• _Required tasks_:
1. Which controller does the ADATA SU800 article say the SU800 pairs with Micron's 3D TLC NAND?
2. List every usable SU800 capacity that the ADATA SU800 article mentions.

• _Text block_:
------------------------------------------------------------

ADATA's Ultimate SU800 is their first SSD to use 3D NAND and the first 3D NAND SSD from a company that doesn't manufacture their own NAND flash memory. The SU800 pairs Micron's 3D TLC NAND with Silicon Motion's SM2258 controller to produce an entry-level consumer SATA SSD, available in both 2.5" and M.2 form factors.

We've previously reviewed the Silicon Motion SM2258 controller in the Intel SSD 540s, which uses SK Hynix 16nm TLC NAND. We also had the opportunity to test an SM2258 engineering sample/reference design from Silicon Motion that used the same Micron 3D TLC but earlier firmware and different overprovisioning settings. Silicon Motion's controllers are known for low cost and low power, and it's worth noting that their SATA SSD controllers are one of the few remaining single-core designs.

Micron's 3D TLC is the first 3D NAND to hit the open market in high volume and with reasonable cost. For the moment, Micron's 3D NAND is the only viable option for most SSD manufacturers looking to move beyond planar NAND. Samsung is keeping almost all of their 3D NAND for their own very successful SSDs. Toshiba and SK Hynix are technically shipping 3D NAND but in limited supply and the poor cost effectiveness have prevented any third parties from adopting it for commercial SSDs. Toshiba and SK Hynix each have at least one or two token models in the supply chain using their 3D NAND, but still no mass-market consumer or retail availability. (Toshiba and SK Hynix have seen more success in the smartphone and memory card markets, where performance requirements are lower and the large die sizes of Micron's 3D NAND are a problem.)

Micron's only consumer SSD with 3D NAND so far is the Crucial MX300, and Intel has released their SSD 600p, both using the Intel/Micron 32-layer 384Gb 3D TLC NAND flash.  The Crucial MX300 has been quite successful, with acceptable mainstream performance, great pricing, and great power efficiency. The Intel 600p is the most affordable NVMe SSD on the market and it offers real-world performance that exceeds any SATA SSD. That leaves plenty of room in the market for other models with 3D NAND, and plenty of interest from consumers seeking the benefits of 3D NAND.

Micron's 32-layer 3D TLC NAND has a capacity of 384Gb (48GB) per die. This odd capacity means that while the SU800 has typical usable capacities like 128GB and 512GB, the die counts and raw flash capacities aren't powers of two. The 128GB SU800 has just three packages with one die each for a raw capacity of 144GiB. The 256GB and 512GB SU800s use three and six dual-die flash packages, respectively. Since the SM2258 controller has four channels for communicating with NAND, the smallest SU800 cannot make full use of the controller's capability and has reduced performance as a result. The larger capacity SU800 variants are rated to mostly saturate SATA on sequential transfers.

------------------------------------------------------------

• _Material shown_:
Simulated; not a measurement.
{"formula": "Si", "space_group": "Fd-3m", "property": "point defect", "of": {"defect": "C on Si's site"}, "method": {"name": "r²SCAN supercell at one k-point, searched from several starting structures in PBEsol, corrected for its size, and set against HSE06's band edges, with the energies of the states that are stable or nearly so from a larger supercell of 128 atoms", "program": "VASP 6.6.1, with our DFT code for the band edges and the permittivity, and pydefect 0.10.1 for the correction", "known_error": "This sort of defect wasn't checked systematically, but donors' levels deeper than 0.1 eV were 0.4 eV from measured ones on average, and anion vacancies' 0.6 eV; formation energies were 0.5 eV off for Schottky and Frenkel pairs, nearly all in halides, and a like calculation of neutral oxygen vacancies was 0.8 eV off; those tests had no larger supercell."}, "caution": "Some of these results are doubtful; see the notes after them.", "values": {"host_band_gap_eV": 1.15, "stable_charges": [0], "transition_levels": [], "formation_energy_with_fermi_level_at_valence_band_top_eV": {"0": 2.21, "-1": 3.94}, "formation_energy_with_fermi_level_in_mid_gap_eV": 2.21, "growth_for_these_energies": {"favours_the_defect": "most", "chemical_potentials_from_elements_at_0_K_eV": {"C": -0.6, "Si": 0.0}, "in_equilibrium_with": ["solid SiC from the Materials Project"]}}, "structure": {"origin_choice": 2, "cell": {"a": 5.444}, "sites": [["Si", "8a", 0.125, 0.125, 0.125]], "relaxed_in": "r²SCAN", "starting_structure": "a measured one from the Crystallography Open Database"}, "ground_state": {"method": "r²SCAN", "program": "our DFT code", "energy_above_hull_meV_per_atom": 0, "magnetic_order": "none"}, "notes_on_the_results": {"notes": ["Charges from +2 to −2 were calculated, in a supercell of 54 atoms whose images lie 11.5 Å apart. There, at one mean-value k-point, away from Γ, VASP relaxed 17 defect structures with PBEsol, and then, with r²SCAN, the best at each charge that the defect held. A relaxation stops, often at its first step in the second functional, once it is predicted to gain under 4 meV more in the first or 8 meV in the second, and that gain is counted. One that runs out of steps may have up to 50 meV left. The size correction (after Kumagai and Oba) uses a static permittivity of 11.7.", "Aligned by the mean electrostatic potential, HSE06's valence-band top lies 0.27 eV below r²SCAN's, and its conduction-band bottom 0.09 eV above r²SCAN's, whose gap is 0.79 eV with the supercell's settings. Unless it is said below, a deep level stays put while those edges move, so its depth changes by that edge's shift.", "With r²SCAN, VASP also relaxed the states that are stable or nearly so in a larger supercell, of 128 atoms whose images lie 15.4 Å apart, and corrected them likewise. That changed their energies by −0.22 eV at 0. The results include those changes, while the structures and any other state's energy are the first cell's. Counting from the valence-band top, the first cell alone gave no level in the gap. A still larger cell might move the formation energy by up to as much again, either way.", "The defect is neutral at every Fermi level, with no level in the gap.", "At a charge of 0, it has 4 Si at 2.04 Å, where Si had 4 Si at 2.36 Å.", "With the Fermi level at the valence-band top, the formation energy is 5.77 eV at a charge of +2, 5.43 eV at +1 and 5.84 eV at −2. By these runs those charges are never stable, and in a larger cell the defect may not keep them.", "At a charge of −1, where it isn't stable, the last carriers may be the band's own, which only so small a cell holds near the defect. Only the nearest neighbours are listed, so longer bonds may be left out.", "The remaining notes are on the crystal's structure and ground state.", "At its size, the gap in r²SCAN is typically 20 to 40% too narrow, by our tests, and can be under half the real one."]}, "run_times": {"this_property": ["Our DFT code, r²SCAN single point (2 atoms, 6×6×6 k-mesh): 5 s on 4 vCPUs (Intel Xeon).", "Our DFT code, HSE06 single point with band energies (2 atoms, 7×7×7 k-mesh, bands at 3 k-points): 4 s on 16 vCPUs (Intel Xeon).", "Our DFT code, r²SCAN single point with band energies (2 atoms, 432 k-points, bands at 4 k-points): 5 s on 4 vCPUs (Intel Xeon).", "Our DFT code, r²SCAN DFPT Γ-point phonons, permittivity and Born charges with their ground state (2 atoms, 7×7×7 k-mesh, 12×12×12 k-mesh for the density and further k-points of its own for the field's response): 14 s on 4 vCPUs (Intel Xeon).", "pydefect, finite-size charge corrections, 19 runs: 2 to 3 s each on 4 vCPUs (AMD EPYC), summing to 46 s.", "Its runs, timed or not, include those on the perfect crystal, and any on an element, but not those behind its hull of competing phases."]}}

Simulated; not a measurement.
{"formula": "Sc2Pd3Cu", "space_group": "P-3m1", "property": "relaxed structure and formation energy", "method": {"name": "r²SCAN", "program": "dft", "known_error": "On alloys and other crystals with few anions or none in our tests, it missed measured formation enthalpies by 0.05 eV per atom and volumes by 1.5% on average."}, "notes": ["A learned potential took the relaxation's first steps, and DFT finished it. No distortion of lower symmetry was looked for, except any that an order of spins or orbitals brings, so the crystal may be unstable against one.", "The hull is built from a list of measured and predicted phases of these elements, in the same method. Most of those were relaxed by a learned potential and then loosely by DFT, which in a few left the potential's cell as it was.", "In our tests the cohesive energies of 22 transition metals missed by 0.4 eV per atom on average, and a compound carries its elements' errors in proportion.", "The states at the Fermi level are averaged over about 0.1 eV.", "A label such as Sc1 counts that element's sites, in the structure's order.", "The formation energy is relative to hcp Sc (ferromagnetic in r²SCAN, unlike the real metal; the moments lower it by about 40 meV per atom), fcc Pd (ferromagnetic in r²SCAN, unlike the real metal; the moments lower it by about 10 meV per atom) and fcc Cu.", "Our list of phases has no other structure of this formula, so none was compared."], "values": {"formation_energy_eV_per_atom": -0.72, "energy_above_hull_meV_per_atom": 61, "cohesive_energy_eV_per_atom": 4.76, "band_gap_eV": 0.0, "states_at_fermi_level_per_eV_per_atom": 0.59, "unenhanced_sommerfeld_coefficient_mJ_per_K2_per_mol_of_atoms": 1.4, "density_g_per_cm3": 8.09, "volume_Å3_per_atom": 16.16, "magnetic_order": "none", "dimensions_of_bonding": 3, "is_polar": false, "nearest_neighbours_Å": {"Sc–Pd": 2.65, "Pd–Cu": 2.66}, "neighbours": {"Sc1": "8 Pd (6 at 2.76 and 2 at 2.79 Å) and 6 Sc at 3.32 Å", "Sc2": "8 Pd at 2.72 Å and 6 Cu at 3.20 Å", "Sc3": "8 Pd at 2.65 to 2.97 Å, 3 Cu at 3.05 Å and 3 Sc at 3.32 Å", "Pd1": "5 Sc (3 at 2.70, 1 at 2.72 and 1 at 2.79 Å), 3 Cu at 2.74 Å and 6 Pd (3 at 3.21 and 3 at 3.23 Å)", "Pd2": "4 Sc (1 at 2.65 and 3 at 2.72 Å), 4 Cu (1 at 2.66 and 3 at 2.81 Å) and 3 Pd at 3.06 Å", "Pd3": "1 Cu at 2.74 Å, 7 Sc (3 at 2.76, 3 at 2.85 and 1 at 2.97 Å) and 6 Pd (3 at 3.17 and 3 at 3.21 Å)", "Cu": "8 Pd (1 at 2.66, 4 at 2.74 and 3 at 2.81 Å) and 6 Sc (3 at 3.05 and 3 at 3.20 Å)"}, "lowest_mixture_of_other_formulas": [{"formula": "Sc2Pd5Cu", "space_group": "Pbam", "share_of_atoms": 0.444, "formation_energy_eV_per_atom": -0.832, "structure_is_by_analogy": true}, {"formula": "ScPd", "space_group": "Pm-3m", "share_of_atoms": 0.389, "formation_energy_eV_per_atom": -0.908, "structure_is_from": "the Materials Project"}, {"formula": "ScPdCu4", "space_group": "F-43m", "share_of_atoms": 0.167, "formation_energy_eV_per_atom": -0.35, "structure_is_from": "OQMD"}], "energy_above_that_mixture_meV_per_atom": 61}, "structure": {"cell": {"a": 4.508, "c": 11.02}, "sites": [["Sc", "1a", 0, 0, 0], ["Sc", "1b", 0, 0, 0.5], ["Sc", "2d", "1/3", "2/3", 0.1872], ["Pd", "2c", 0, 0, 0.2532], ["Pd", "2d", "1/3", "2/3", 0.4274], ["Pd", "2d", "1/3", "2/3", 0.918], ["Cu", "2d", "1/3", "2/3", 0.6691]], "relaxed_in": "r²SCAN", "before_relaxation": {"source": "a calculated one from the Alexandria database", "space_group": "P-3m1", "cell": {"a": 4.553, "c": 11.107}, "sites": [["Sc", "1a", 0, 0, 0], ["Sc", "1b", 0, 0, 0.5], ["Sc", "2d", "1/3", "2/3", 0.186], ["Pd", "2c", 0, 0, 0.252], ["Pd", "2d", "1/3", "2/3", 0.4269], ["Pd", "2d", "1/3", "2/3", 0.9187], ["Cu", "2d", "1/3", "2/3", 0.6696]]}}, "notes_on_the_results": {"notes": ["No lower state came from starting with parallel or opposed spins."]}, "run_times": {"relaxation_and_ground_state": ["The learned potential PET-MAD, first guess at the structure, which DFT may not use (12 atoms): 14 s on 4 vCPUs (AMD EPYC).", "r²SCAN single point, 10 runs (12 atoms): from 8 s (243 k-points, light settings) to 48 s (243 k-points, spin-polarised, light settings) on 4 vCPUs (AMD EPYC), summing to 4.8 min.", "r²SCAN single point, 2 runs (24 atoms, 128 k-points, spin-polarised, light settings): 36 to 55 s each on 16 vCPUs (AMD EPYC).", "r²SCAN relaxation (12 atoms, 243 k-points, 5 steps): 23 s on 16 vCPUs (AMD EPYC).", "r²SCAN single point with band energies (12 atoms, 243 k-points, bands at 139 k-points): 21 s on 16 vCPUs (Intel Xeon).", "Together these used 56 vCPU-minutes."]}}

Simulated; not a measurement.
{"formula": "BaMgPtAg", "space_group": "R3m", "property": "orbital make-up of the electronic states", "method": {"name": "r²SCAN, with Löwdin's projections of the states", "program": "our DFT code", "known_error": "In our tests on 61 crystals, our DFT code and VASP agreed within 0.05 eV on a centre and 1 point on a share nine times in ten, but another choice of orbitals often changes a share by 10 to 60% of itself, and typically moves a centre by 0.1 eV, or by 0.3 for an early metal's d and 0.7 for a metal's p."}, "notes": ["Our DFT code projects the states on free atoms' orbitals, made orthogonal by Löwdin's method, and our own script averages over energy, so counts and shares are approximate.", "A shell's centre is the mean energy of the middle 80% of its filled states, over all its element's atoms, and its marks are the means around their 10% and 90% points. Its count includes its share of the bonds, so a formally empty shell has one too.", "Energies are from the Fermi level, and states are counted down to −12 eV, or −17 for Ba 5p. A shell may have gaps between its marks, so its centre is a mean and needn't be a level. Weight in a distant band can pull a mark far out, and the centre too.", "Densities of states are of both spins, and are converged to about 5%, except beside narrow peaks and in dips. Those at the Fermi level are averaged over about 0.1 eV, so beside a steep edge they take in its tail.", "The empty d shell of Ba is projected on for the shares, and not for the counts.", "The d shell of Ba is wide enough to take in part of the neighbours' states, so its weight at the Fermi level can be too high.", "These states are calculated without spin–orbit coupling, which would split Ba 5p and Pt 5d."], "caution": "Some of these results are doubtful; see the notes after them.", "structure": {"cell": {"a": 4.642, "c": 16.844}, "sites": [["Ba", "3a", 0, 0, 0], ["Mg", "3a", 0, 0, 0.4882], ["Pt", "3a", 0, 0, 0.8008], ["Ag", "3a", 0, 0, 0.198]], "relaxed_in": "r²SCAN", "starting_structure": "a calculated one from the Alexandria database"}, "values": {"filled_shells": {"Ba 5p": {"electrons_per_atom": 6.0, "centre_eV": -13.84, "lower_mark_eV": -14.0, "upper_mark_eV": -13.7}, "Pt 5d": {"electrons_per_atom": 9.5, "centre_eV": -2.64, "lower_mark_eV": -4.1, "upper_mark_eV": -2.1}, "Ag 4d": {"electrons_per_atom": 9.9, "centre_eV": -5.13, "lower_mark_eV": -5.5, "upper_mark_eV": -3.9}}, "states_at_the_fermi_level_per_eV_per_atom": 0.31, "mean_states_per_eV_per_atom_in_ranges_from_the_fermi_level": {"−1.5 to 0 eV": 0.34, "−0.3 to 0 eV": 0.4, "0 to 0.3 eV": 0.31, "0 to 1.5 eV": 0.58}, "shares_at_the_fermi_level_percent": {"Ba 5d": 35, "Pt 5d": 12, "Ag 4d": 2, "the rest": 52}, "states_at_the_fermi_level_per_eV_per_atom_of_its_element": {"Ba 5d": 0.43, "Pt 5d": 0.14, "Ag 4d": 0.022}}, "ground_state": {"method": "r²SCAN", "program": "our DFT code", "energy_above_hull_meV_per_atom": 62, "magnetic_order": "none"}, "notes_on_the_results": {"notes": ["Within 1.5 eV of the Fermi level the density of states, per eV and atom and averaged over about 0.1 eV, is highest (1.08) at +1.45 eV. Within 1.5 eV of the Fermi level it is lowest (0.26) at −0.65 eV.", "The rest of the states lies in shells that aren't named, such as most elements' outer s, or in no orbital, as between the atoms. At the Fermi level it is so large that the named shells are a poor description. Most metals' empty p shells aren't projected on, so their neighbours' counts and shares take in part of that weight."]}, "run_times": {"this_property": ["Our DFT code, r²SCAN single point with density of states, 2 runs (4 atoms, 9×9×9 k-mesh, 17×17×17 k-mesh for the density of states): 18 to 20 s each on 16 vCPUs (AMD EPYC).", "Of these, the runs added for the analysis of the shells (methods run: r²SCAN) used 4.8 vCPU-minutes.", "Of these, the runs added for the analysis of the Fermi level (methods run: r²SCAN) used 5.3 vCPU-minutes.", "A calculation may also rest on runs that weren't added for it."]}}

------------------------------------------------------------

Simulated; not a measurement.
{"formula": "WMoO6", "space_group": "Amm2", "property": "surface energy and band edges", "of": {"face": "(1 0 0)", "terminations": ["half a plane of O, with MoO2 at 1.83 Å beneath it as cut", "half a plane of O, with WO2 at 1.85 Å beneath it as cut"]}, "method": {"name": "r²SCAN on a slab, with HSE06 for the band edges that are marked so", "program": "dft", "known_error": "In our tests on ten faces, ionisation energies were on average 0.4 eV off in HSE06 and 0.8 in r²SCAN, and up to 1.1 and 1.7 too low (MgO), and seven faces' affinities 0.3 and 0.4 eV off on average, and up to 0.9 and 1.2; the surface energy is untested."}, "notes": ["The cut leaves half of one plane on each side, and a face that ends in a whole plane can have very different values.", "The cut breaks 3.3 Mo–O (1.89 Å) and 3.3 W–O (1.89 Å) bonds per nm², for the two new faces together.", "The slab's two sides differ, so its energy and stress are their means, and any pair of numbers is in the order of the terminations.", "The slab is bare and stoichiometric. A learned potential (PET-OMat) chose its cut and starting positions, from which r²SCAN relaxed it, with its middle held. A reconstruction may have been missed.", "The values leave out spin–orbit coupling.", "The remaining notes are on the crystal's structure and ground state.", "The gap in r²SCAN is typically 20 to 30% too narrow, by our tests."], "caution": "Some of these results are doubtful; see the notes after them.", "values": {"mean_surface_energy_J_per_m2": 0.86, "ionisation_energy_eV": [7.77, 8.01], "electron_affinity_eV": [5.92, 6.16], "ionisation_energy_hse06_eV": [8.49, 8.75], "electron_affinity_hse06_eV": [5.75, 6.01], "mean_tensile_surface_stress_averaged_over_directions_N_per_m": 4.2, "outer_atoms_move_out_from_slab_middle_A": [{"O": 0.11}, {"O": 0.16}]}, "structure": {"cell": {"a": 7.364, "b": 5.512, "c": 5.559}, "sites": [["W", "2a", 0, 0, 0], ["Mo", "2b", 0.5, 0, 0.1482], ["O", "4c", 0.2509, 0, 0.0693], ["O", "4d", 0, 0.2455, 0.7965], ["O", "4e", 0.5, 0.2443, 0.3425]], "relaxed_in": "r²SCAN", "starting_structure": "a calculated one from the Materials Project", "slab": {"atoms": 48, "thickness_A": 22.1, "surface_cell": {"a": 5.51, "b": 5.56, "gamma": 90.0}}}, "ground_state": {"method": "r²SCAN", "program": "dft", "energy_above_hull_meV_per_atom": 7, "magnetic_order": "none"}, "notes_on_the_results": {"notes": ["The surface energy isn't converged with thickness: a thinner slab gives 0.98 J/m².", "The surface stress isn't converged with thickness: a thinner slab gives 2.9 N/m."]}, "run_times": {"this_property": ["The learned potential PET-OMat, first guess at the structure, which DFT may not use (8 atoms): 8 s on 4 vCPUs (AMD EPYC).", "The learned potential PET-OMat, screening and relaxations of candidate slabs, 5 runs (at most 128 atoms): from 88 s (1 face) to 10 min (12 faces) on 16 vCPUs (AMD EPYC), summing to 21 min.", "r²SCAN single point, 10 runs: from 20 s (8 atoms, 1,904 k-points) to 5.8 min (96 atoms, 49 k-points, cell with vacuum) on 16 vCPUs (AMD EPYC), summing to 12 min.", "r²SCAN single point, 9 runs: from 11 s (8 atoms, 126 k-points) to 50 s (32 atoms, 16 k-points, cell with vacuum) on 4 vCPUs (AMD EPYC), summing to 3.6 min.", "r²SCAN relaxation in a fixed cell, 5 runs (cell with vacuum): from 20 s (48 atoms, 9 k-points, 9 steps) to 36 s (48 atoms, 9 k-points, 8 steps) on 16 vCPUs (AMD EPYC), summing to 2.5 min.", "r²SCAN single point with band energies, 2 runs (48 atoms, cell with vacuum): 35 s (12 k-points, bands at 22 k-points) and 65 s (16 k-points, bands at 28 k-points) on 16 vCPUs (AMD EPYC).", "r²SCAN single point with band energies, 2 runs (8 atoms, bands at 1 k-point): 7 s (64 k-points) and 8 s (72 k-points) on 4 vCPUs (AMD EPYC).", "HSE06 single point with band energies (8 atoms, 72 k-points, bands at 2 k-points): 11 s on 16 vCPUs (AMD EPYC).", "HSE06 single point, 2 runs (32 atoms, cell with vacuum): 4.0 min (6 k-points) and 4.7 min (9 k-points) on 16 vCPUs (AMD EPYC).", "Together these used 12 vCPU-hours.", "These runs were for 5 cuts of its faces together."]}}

------------------------------------------------------------

• _Solved problems_:
1. Silicon Motion's SM2258 controller.

2. 128GB, 256GB, 512GB